Tuesday, November 2, 2010

Pear Pie



I originally thought about making a pear tart, but did not have time to make the dough...needless to say, I cheated and bought a frozen pie dough and it turned out to be a PEAR PIE!!! Enjoy!

Pear Pie

1 store-bough pie shell (for time saving)
1 can pears
Raspberries, blueberries, and mint leaves for garnish

Follow the manufacturer’s instructions for cooking the pie dough. Remove from oven and let it cool.

Pastry Cream
2 cups milk or half-half
1/8 tsp Madagascar vanilla extract
½ tsp Pear extract (call 888-396-4552)
¼ cup sweetener (sugar, honey, agave syrup)
A pinch of nutmeg
1 egg + 2 egg yolks
3 tbs corn starch
3 tbs cold butter cut in small pieces
Ice water

In a small pot, bring to a boil the milk, extracts, sweetener, and nutmeg.

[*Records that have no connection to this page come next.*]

Simulation summary

- diamond-cubic Ge (Fd-3m), Be on Ge's site, charge -2: GGA-PBEsol (remark: from a small supercell, whose images affect the defect strongly; the host's gap nearly or wholly closes in this functional) on-site IFC of Be (isotropic) 8.5 eV/Å²
- cubic BAs (F4̄3m, no. 216), Be at the B position, charge state -1: HSE on-site IFC of Be (isotropic) 14.6 eV/Å²
- 3C-SiC (F4̄3m, no. 216), Be at the Si position, charge state -2: GGA-PBEsol on-site IFC of Be (isotropic) 10.4 eV/Å²
- zinc-blende InP (F-43m), Be on In's site, charge -1: HSE on-site IFC of Be (isotropic) 6.0 eV/Å²
- ZnInGaO₄ (R3m, no. 160), Be at the In position, ordered structure, charge state -1, off-center Be: r²SCAN Be self-force constant along the softest principal axis 6.3 eV/Å², on-site force constant of Be along the intermediate principal axis 14.2 eV/Å², Be self-force constant along the stiffest principal axis 14.2 eV/Å²
- zinc blende BP (F4̄3m, no. 216), Be at the B position, charge state -1: r²SCAN on-site IFC of Be (isotropic) 16.1 eV/Å²
- monoclinic Ga₂O₃, Be at the Ga position, Ga_tet site, -1 charge state: HSE Be self-force constant along the softest principal axis 7.1 eV/Å², on-site force constant of Be along the intermediate principal axis 12.8 eV/Å², Be self-force constant along the stiffest principal axis 16.0 eV/Å²
- wurtzite GaN (P63mc), Be on Ga's site, charge -1: GGA-PBEsol Be self-force constant along the softest principal axis 9.7 eV/Å², on-site force constant of Be along the intermediate principal axis 9.9 eV/Å², Be self-force constant along the stiffest principal axis 9.9 eV/Å²
- zinc-blende GaAs (F-43m), Be on Ga's site, charge -1: r²SCAN on-site IFC of Be (isotropic) 6.9 eV/Å²
- c-Si, substitutional Be dopant, charge state -2: r²SCAN on-site IFC of Be (isotropic) 9.6 eV/Å²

In a small container, mix eggs with cornstarch. When the milk mixture is starting to boil, and reduce heat. Slowly pour about ½ cup to egg mixture whisking fast to incorporate air. This is called tempering. Pour the egg mixture into the pot with the milk whisking fast and cook on medium-high heat until thick. Do not overcook.

Put the pot on ice water and add the butter little by little until all incorporated.

Slice the pears; pour the pastry cream in the pie shell and arrange the pear one close to another. Garnish the center with raspberries, blueberries, and mint leaves.

Refrigerate for at least 4 hours before serving.